Does this entirely chime with her tweet about the former House of Commons speaker on October 21? Dewberry wrote then: "Bercow is busying himself doing Tony Benn impressions. Talk about playing to the cameras... Many politicians really do now think they are celebrities of some sort and are believing their own hype. It's embarrassing."
Would Bercow say similar about celebrities thinking they are politicians? Or would he go high?
BREXITEERS OF THE WEEK
1. GEORGE GALLOWAY
Perhaps the most baffling candidacy of this general election sees the nation's leading cat impersonator running in West Bromwich East against fellow keen Brexiteers Nicola Richards, a Conservative, and the Brexit Party's Christian Lucas.
Galloway, a personal friend of Jeremy Corbyn, had decided to stand against the constituency's incumbent MP Tom Watson because of his perceived disloyalty towards the Labour leader. He remains a candidate despite Watson's decision not to stand, meaning he will now face Ibrahim Dogus, the Labour candidate and another personal friend of Jeremy Corbyn's.
George told a local meeting: "I'm not from West Brom. Neither is Slaven Bili?. But he's taking you up to the Premier League at the end of the season.
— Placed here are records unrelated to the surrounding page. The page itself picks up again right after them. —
Relaxed structures from a DFT study of HI adsorbed on Si-terminated tetragonal MoSi2(112) precovered with 14.5 O per nm²

They can include metastable forms and reference structures, such as a clean host or a free molecule. Learned potentials proposed many of the starting structures, and made any amorphous part.

A slab (HIMo24O18Si60), relaxed in rev-vdW-DF2 with the first 48 atoms held:
104
Lattice="12.8556 0 0 -3.222 9.6417 0 0 0 27.5" pbc="T T F"
Si 3.178 3.18 6
Si 9.606 3.18 6
Si -0.039 6.394 6
Si 6.389 6.394 6
Si 3.172 9.608 6
Si 9.6 9.608 6
Si 5.609 2.397 6.673
Si 12.036 2.397 6.673
Si 2.392 5.611 6.673
Si 8.82 5.611 6.673
Si -0.825 8.825 6.673
Si 5.603 8.825 6.673
Mo 1.581 1.583 7.321
Mo 8.009 1.583 7.321
Mo 4.793 4.797 7.321
Mo 11.22 4.797 7.321
Mo 1.576 8.011 7.321
Mo 8.004 8.011 7.321
Si 3.982 0.769 7.968
Si 10.41 0.769 7.968
Si 0.765 3.983 7.968
Si 7.193 3.983 7.968
Si 3.977 7.197 7.968
Si 10.404 7.197 7.968
Si 3.196 3.199 8.641
Si 9.624 3.199 8.641
Si -0.02 6.413 8.641
Si 6.407 6.413 8.641
Si 3.191 9.627 8.641
Si 9.619 9.627 8.641
Mo 5.597 2.385 9.289
Mo 12.024 2.385 9.289
Mo 2.38 5.599 9.289
Mo 8.808 5.599 9.289
Mo -0.836 8.813 9.289
Mo 5.591 8.813 9.289
Si 1.57 1.571 9.937
Si 7.997 1.571 9.937
Si 4.781 4.785 9.937
Si 11.209 4.785 9.937
Si 1.564 7.999 9.937
Si 7.992 7.999 9.937
Si 4 0.787 10.609
Si 10.428 0.787 10.609
Si 0.784 4.001 10.609
Si 7.212 4.001 10.609
Si 3.995 7.215 10.609
Si 10.423 7.215 10.609
Mo 3.201 3.208 11.178
Mo -0.034 6.433 11.183
Mo 6.372 6.42 11.201
Mo 3.208 9.615 11.234
Mo 9.635 9.612 11.174
Mo 9.626 3.182 11.347
Si -0.755 2.317 11.95
Si 5.574 2.406 12.002
Si 2.378 5.577 11.953
Si 8.722 5.634 12.002
Si 5.622 8.731 12.084
Si -0.838 8.825 12.206
Si 8.171 1.418 12.487
Si 1.719 1.68 12.5
Si -1.56 4.902 12.515
Si 4.819 4.908 12.537
Si 8.097 8.047 12.46
Si 1.595 8.126 12.555
Mo 0.778 3.991 13.069
Mo 10.362 7.211 13.14
Mo 10.617 0.671 13.183
Mo 4.06 0.824 13.207
Mo 7.12 4.025 13.206
Mo 3.847 7.227 13.263
Si 9.587 3.056 13.919
O 8.059 2.155 14.054
O 12.469 0.731 14.564
O 0.407 5.509 14.618
Si 2.113 5.77 14.556
Si -0.274 2.431 14.719
O 8.859 4.311 14.729
Si 5.396 8.651 14.659
Si -2.574 9.065 14.752
O 3.763 2.65 14.917
O 10.861 2.556 14.889
Si 9.339 5.914 15.038
Si -0.982 6.459 14.994
O 5.417 7.022 15.024
O 6.656 9.541 15.012
Si 2.194 3.334 15.089
Si 5.415 3.257 15.098
Si 6.455 5.665 15.092
O 3.858 9.087 15.077
Si 5.725 0.481 15.185
Si 0.205 9.081 15.374
O 1.9 0.094 15.617
O 6.115 1.956 15.835
O 2.609 4.79 15.818
O 7.86 6.303 15.766
O 0.885 2.647 15.945
O -0.068 7.531 15.852
O 10.723 5.729 15.998
O 5.596 4.606 16.071
O 1.484 9.484 16.346
I 8.978 8.632 17.532
H 0.291 0.196 18.101

A slab (HIMo24O18Si60), relaxed in rev-vdW-DF2 with the first 48 atoms held:
104
Lattice="12.8556 0 0 -3.222 9.6417 0 0 0 27.5" pbc="T T F"
Si 3.178 3.18 6
Si 9.606 3.18 6
Si -0.039 6.394 6
Si 6.389 6.394 6
Si 3.172 9.608 6
Si 9.6 9.608 6
Si 5.609 2.397 6.673
Si 12.036 2.397 6.673
Si 2.392 5.611 6.673
Si 8.82 5.611 6.673
Si -0.825 8.825 6.673
Si 5.603 8.825 6.673
Mo 1.581 1.583 7.321
Mo 8.009 1.583 7.321
Mo 4.793 4.797 7.321
Mo 11.22 4.797 7.321
Mo 1.576 8.011 7.321
Mo 8.004 8.011 7.321
Si 3.982 0.769 7.968
Si 10.41 0.769 7.968
Si 0.765 3.983 7.968
Si 7.193 3.983 7.968
Si 3.977 7.197 7.968
Si 10.404 7.197 7.968
Si 3.196 3.199 8.641
Si 9.624 3.199 8.641
Si -0.02 6.413 8.641
Si 6.407 6.413 8.641
Si 3.191 9.627 8.641
Si 9.619 9.627 8.641
Mo 5.597 2.385 9.289
Mo 12.024 2.385 9.289
Mo 2.38 5.599 9.289
Mo 8.808 5.599 9.289
Mo -0.836 8.813 9.289
Mo 5.591 8.813 9.289
Si 1.57 1.571 9.937
Si 7.997 1.571 9.937
Si 4.781 4.785 9.937
Si 11.209 4.785 9.937
Si 1.564 7.999 9.937
Si 7.992 7.999 9.937
Si 4 0.787 10.609
Si 10.428 0.787 10.609
Si 0.784 4.001 10.609
Si 7.212 4.001 10.609
Si 3.995 7.215 10.609
Si 10.423 7.215 10.609
Mo 3.202 3.208 11.178
Mo -0.033 6.434 11.183
Mo 6.372 6.421 11.201
Mo 3.207 9.617 11.233
Mo 9.635 9.612 11.176
Mo 9.627 3.181 11.347
Si -0.756 2.314 11.957
Si 5.575 2.409 12.008
Si 2.378 5.577 11.969
Si 8.725 5.634 11.994
Si 5.616 8.732 12.088
Si -0.827 8.82 12.182
Si 8.17 1.426 12.494
Si 1.717 1.683 12.502
Si -1.558 4.899 12.518
Si 4.819 4.911 12.537
Si 8.097 8.047 12.459
Si 1.595 8.128 12.559
Mo 0.774 3.987 13.068
Mo 10.369 7.209 13.124
Mo 10.608 0.67 13.187
Mo 4.054 0.828 13.205
Mo 7.123 4.034 13.204
Mo 3.845 7.229 13.264
Si 9.589 3.078 13.925
O 8.068 2.172 14.06
O 12.442 0.71 14.595
O 0.409 5.496 14.634
Si 2.111 5.793 14.609
Si -2.509 9.116 14.588
Si -0.283 2.42 14.727
O 8.867 4.34 14.726
Si 5.39 8.657 14.676
O 3.772 2.636 14.888
O 10.855 2.56 14.894
Si -0.976 6.47 14.992
O 5.402 7.024 15.012
O 3.846 9.105 15.042
O 6.652 9.546 15.015
Si 2.196 3.311 15.061
Si 5.417 3.266 15.088
Si 6.453 5.677 15.092
Si 9.33 5.953 15.053
Si 5.713 0.497 15.173
Si 0.186 9.107 15.377
O 1.848 0.049 15.642
O 6.12 1.967 15.823
O 2.622 4.748 15.806
O 7.846 6.328 15.752
O -0.033 7.54 15.822
O 0.893 2.634 15.927
O 10.716 5.781 16.009
O 5.587 4.613 16.066
O 1.465 9.524 16.349
I 3.113 7.268 18.032
H 4.029 5.936 18.243

A slab (HIMo24O18Si60), relaxed in rev-vdW-DF2 with the first 48 atoms held:
104
Lattice="12.8556 0 0 -3.222 9.6417 0 0 0 27.5" pbc="T T F"
Si 3.178 3.18 6
Si 9.606 3.18 6
Si -0.039 6.394 6
Si 6.389 6.394 6
Si 3.172 9.608 6
Si 9.6 9.608 6
Si 5.609 2.397 6.673
Si 12.036 2.397 6.673
Si 2.392 5.611 6.673
Si 8.82 5.611 6.673
Si -0.825 8.825 6.673
Si 5.603 8.825 6.673
Mo 1.581 1.583 7.321
Mo 8.009 1.583 7.321
Mo 4.793 4.797 7.321
Mo 11.22 4.797 7.321
Mo 1.576 8.011 7.321
Mo 8.004 8.011 7.321
Si 3.982 0.769 7.968
Si 10.41 0.769 7.968
Si 0.765 3.983 7.968
Si 7.193 3.983 7.968
Si 3.977 7.197 7.968
Si 10.404 7.197 7.968
Si 3.196 3.199 8.641
Si 9.624 3.199 8.641
Si -0.02 6.413 8.641
Si 6.407 6.413 8.641
Si 3.191 9.627 8.641
Si 9.619 9.627 8.641
Mo 5.597 2.385 9.289
Mo 12.024 2.385 9.289
Mo 2.38 5.599 9.289
Mo 8.808 5.599 9.289
Mo -0.836 8.813 9.289
Mo 5.591 8.813 9.289
Si 1.57 1.571 9.937
Si 7.997 1.571 9.937
Si 4.781 4.785 9.937
Si 11.209 4.785 9.937
Si 1.564 7.999 9.937
Si 7.992 7.999 9.937
Si 4 0.787 10.609
Si 10.428 0.787 10.609
Si 0.784 4.001 10.609
Si 7.212 4.001 10.609
Si 3.995 7.215 10.609
Si 10.423 7.215 10.609
Mo 3.201 3.207 11.178
Mo -0.033 6.433 11.182
Mo 6.371 6.421 11.203
Mo 3.208 9.617 11.236
Mo 9.636 9.612 11.176
Mo 9.626 3.18 11.344
Si -0.754 2.315 11.951
Si 5.572 2.407 12.006
Si 2.378 5.575 11.956
Si 8.722 5.635 11.995
Si 5.621 8.733 12.091
Si -0.826 8.819 12.184
Si 8.169 1.426 12.494
Si 1.718 1.681 12.502
Si -1.559 4.898 12.515
Si 4.819 4.909 12.54
Si 8.096 8.05 12.464
Si 1.594 8.128 12.561
Mo 0.776 3.988 13.068
Mo 10.368 7.209 13.125
Mo 10.616 0.678 13.188
Mo 4.054 0.825 13.212
Mo 7.12 4.031 13.204
Mo 3.843 7.229 13.262
Si 9.584 3.079 13.917
O 8.066 2.169 14.061
O 12.45 0.711 14.601
O 0.398 5.5 14.616
Si 2.101 5.777 14.56
Si -2.499 9.116 14.588
Si -0.272 2.421 14.726
O 8.865 4.339 14.722
Si 5.387 8.648 14.672
O 10.858 2.547 14.869
O 3.763 2.654 14.911
Si -0.982 6.469 14.995
O 5.4 7.018 15.022
O 6.642 9.546 15.027
Si 2.197 3.341 15.089
Si 5.412 3.264 15.099
Si 6.452 5.673 15.102
Si 9.329 5.949 15.055
O 3.846 9.085 15.076
Si 5.714 0.48 15.197
Si 0.196 9.091 15.397
O 1.862 0.052 15.636
O 6.114 1.959 15.819
O 2.61 4.797 15.814
O 7.846 6.328 15.752
O -0.037 7.527 15.834
O 0.894 2.646 15.936
O 10.714 5.773 16.008
O 5.593 4.607 16.072
O 1.472 9.502 16.365
H 9.692 1.041 16.814
I 9.193 1.879 18.126

A slab (HIMo24O18Si60), relaxed in rev-vdW-DF2 with the first 48 atoms held:
104
Lattice="12.8556 0 0 -3.222 9.6417 0 0 0 27.5" pbc="T T F"
Si 3.178 3.18 6
Si 9.606 3.18 6
Si -0.039 6.394 6
Si 6.389 6.394 6
Si 3.172 9.608 6
Si 9.6 9.608 6
Si 5.609 2.397 6.673
Si 12.036 2.397 6.673
Si 2.392 5.611 6.673
Si 8.82 5.611 6.673
Si -0.825 8.825 6.673
Si 5.603 8.825 6.673
Mo 1.581 1.583 7.321
Mo 8.009 1.583 7.321
Mo 4.793 4.797 7.321
Mo 11.22 4.797 7.321
Mo 1.576 8.011 7.321
Mo 8.004 8.011 7.321
Si 3.982 0.769 7.968
Si 10.41 0.769 7.968
Si 0.765 3.983 7.968
Si 7.193 3.983 7.968
Si 3.977 7.197 7.968
Si 10.404 7.197 7.968
Si 3.196 3.199 8.641
Si 9.624 3.199 8.641
Si -0.02 6.413 8.641
Si 6.407 6.413 8.641
Si 3.191 9.627 8.641
Si 9.619 9.627 8.641
Mo 5.597 2.385 9.289
Mo 12.024 2.385 9.289
Mo 2.38 5.599 9.289
Mo 8.808 5.599 9.289
Mo -0.836 8.813 9.289
Mo 5.591 8.813 9.289
Si 1.57 1.571 9.937
Si 7.997 1.571 9.937
Si 4.781 4.785 9.937
Si 11.209 4.785 9.937
Si 1.564 7.999 9.937
Si 7.992 7.999 9.937
Si 4 0.787 10.609
Si 10.428 0.787 10.609
Si 0.784 4.001 10.609
Si 7.212 4.001 10.609
Si 3.995 7.215 10.609
Si 10.423 7.215 10.609
Mo 3.182 3.197 11.19
Mo 9.619 3.21 11.201
Mo -0.011 6.422 11.208
Mo 6.427 6.398 11.2
Mo 9.614 9.639 11.176
Mo 3.166 9.611 11.251
Si -0.904 8.819 11.905
Si 5.551 2.345 12.019
Si 2.385 5.571 11.992
Si 5.653 8.747 12.005
Si 12.009 2.364 12.088
Si 8.843 5.614 12.057
Si 1.63 1.661 12.504
Si 8.107 1.685 12.483
Si 4.905 4.804 12.469
Si -1.565 4.926 12.516
Si 8.09 8.15 12.476
Si 1.787 7.894 12.707
Mo 3.915 0.689 13.144
Mo 0.746 4.015 13.111
Mo 10.432 0.802 13.209
Mo 7.239 3.94 13.165
Mo 4.101 7.065 13.178
Mo -2.431 7.32 13.189
O 1.083 8.452 14.191
Si 4.462 9.068 14.377
Si 3.676 2.631 14.5
Si -0.638 8.752 14.586
O 2.638 3.915 14.726
Si 8.117 5.648 14.684
O -2.381 9.023 14.745
O 8.062 7.297 14.759
O 6.686 0.606 14.945
O 10.415 2.653 14.852
O -0.956 7.044 14.867
O 6.079 9.441 14.94
Si 12.325 0.372 15.043
Si 6.635 2.285 15.002
Si -0.768 3.163 14.989
Si 0.013 5.606 14.973
Si 2.872 5.651 15.015
Si 8.931 3.398 15.081
O 6.543 5.189 15.057
Si 5.271 6.318 15.333
O 5.036 2.627 15.5
O -0.083 1.824 15.719
O 9.192 4.954 15.723
O 1.426 6.055 15.729
Si 7.119 8.36 15.705
O -0.788 4.519 15.978
O 7.886 2.58 16.099
O 4.059 5.601 16.203
O 6.093 7.336 16.435
O 8.295 9.255 16.356
H 4.222 0.855 16.85
I 0.096 9.204 17.309

A slab (Mo24O18Si60), relaxed in rev-vdW-DF2 with the first 48 atoms held:
102
Lattice="12.8556 0 0 -3.222 9.6417 0 0 0 27.5" pbc="T T F"
Si 3.178 3.18 6
Si 9.606 3.18 6
Si -0.039 6.394 6
Si 6.389 6.394 6
Si 3.172 9.608 6
Si 9.6 9.608 6
Si 5.609 2.397 6.673
Si 12.036 2.397 6.673
Si 2.392 5.611 6.673
Si 8.82 5.611 6.673
Si -0.825 8.825 6.673
Si 5.603 8.825 6.673
Mo 1.581 1.583 7.321
Mo 8.009 1.583 7.321
Mo 4.793 4.797 7.321
Mo 11.22 4.797 7.321
Mo 1.576 8.011 7.321
Mo 8.004 8.011 7.321
Si 3.982 0.769 7.968
Si 10.41 0.769 7.968
Si 0.765 3.983 7.968
Si 7.193 3.983 7.968
Si 3.977 7.197 7.968
Si 10.404 7.197 7.968
Si 3.196 3.199 8.641
Si 9.624 3.199 8.641
Si -0.02 6.413 8.641
Si 6.407 6.413 8.641
Si 3.191 9.627 8.641
Si 9.619 9.627 8.641
Mo 5.597 2.385 9.289
Mo 12.024 2.385 9.289
Mo 2.38 5.599 9.289
Mo 8.808 5.599 9.289
Mo -0.836 8.813 9.289
Mo 5.591 8.813 9.289
Si 1.57 1.571 9.937
Si 7.997 1.571 9.937
Si 4.781 4.785 9.937
Si 11.209 4.785 9.937
Si 1.564 7.999 9.937
Si 7.992 7.999 9.937
Si 4 0.787 10.609
Si 10.428 0.787 10.609
Si 0.784 4.001 10.609
Si 7.212 4.001 10.609
Si 3.995 7.215 10.609
Si 10.423 7.215 10.609
Mo 3.182 3.195 11.184
Mo 9.622 3.209 11.198
Mo -0.014 6.422 11.212
Mo 6.427 6.4 11.197
Mo 9.616 9.639 11.176
Mo 3.162 9.613 11.251
Si -0.909 8.819 11.898
Si 5.545 2.346 12.032
Si 2.392 5.562 11.99
Si 8.844 5.599 12.041
Si 5.645 8.752 12.006
Si 12.012 2.364 12.091
Si 1.635 1.669 12.506
Si 8.107 1.687 12.482
Si 4.915 4.802 12.466
Si -1.567 4.925 12.522
Si 8.08 8.155 12.467
Si 1.802 7.877 12.692
Mo 0.745 4.021 13.114
Mo 3.915 0.692 13.167
Mo 10.432 0.802 13.207
Mo 7.247 3.938 13.164
Mo 4.11 7.057 13.176
Mo 10.398 7.319 13.196
O 1.068 8.408 14.159
Si 4.461 9.052 14.391
Si -0.674 8.708 14.452
Si 3.683 2.605 14.585
O 2.65 3.904 14.733
Si 8.126 5.637 14.692
O -2.392 9.019 14.734
O 10.422 2.648 14.843
O 8.083 7.287 14.758
O 6.687 0.604 14.923
O -0.957 7.048 14.906
O 6.082 9.43 14.935
Si 12.324 0.373 15.044
Si 6.645 2.28 15.017
Si -0.765 3.165 14.991
Si 0.011 5.611 15
Si 2.88 5.638 15.023
Si 8.94 3.389 15.084
O 6.552 5.183 15.054
Si 5.28 6.308 15.335
O 5.07 2.671 15.505
O -0.075 1.824 15.707
O 9.2 4.942 15.728
O 1.436 6.047 15.73
Si 7.129 8.353 15.701
O -0.788 4.512 15.986
O 7.905 2.563 16.099
O 4.069 5.595 16.204
O 6.108 7.326 16.428
O 8.295 9.258 16.35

You should look at me like that." Fitting, as his entire strategy makes about as much sense as the Baggies' famous chant of "Boing boing, Boing boing, Boing boing"!
2. MR CLACTON-BREXITPARTY
Double disappointment for 52-year-old Andrew Morgan in the safe Tory seat of Clacton, where he had been due to stand for the Brexit Party until Nigel Farage's great capitulation. Told the party would not challenge sitting Conservative MPs, Morgan then decided to run as an independent and changed his name by deed poll to Andrew Morgan Clacton-Brexitparty in an attempt to ensure that the word 'Brexit' stayed on the ballot. But Morgan will now run under his original moniker after being told that his new one did not comply with election rules. He said: "It was a bit of a waste of time, but I've made a point."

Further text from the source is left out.